Aston wasn’t a genuine contender for victory in the way it had been in the Petit Le Mans IMSA SportsCar Championship curtain-closer at Road Atlanta last month. Porsche took the Stateside drivers’ crown with Matt Campbell and Mathieu Jaminet thanks to their third place together with Laurens Vanthoor behind the Valkyrie. Third was the minimum Vanthoor and Kevin Estre, again sharing with Campbell, needed in Bahrain, and that was only if #51 was down the back end of the top 10 or worse.
Porsche’s chance of taking one or both of the titles looked like a long shot in the run-up to Bahrain and became even longer on the release of the BoP: the 963 LMDh took a hit on both weight and power at a time when Toyota and Ferrari got a little bit of help in both departments.
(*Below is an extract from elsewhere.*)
DFT results

According to HSE12, Hf$_{2}$Ru$_{6}$B (space group No. 225) has a volume per atom of 14 Å^3/atom.
At the AM05 level, Na$_{2}$HgSiS$_{4}$ (space group No. 121) shows a volume per atom of 24 Å^3/atom.
At the DFT-PBEsol level, ordered AlAs$_{0.25}$Sb$_{0.75}$ (space group No. 156) (uniaxially strained by -1.5% along [0001]) (remark: without LO-TO splitting) shows a top zone-centre optical mode of 357 1/cm.
According to v2-sregTM, CaNi$_{4}$O$_{8}$ (space group No. 166) has an electronic density of states near the Fermi level (within about 0.4 eV) of 0.426 states/eV per atom, a spin polarization P close to the Fermi level of 26.18 % and a maximum atom-resolved spin moment of 1.538 Bohr magnetons.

The 963 was now the heaviest car in the field, as well as the least powerful.
Another blow was a lock-up from Estre in qualifying, for the second race in a row, that left the #6 Porsche Penske Motorsport entry right at the back of the Hypercar grid. But as at Fuji, the car made progress up the field. It was running well inside the top 10 after the first safety car before going off-strategy with an early fifth stop.
"This race showed why the season was not so good for us" David Floury
That played havoc with the car’s track position, Campbell getting bottled up behind Paul di Resta in the #93 Peugeot 9X8 2024 LMH even before a 10s stop-and-hold for an unsafe release lost the car further time. A finishing position out of the points in 13th meant Vanthoor and Estre slipped to fourth in the final championship reckoning.
Cadillac was the other championship contender going into Bahrain, though its chances in the manufacturers’ standings and with Alex Lynn, Will Stevens and Norman Nato in the drivers’ classification were well into the realms of the mathematical. The #12 car made it home sixth, which the Jota team reckoned was a pretty good result given the 30bhp-plus hit the Caddy V-Series.R LMDh received under the BoP.
The 2025 Bahrain 8 Hours was a race in which Toyota did what it had to salvage something from a disastrous season when the cards fell in its favour at a kind of home from home. “We always manage to perform well on this track - that is a fact,” said Floury. “The other fact is that now the frontrunners are much better aligned in terms of power and weight. This race showed why the season was not so good for us.”
The same went for Ferrari: that’s doing exactly what it had to. There were things much more important than another WEC victory at stake last weekend.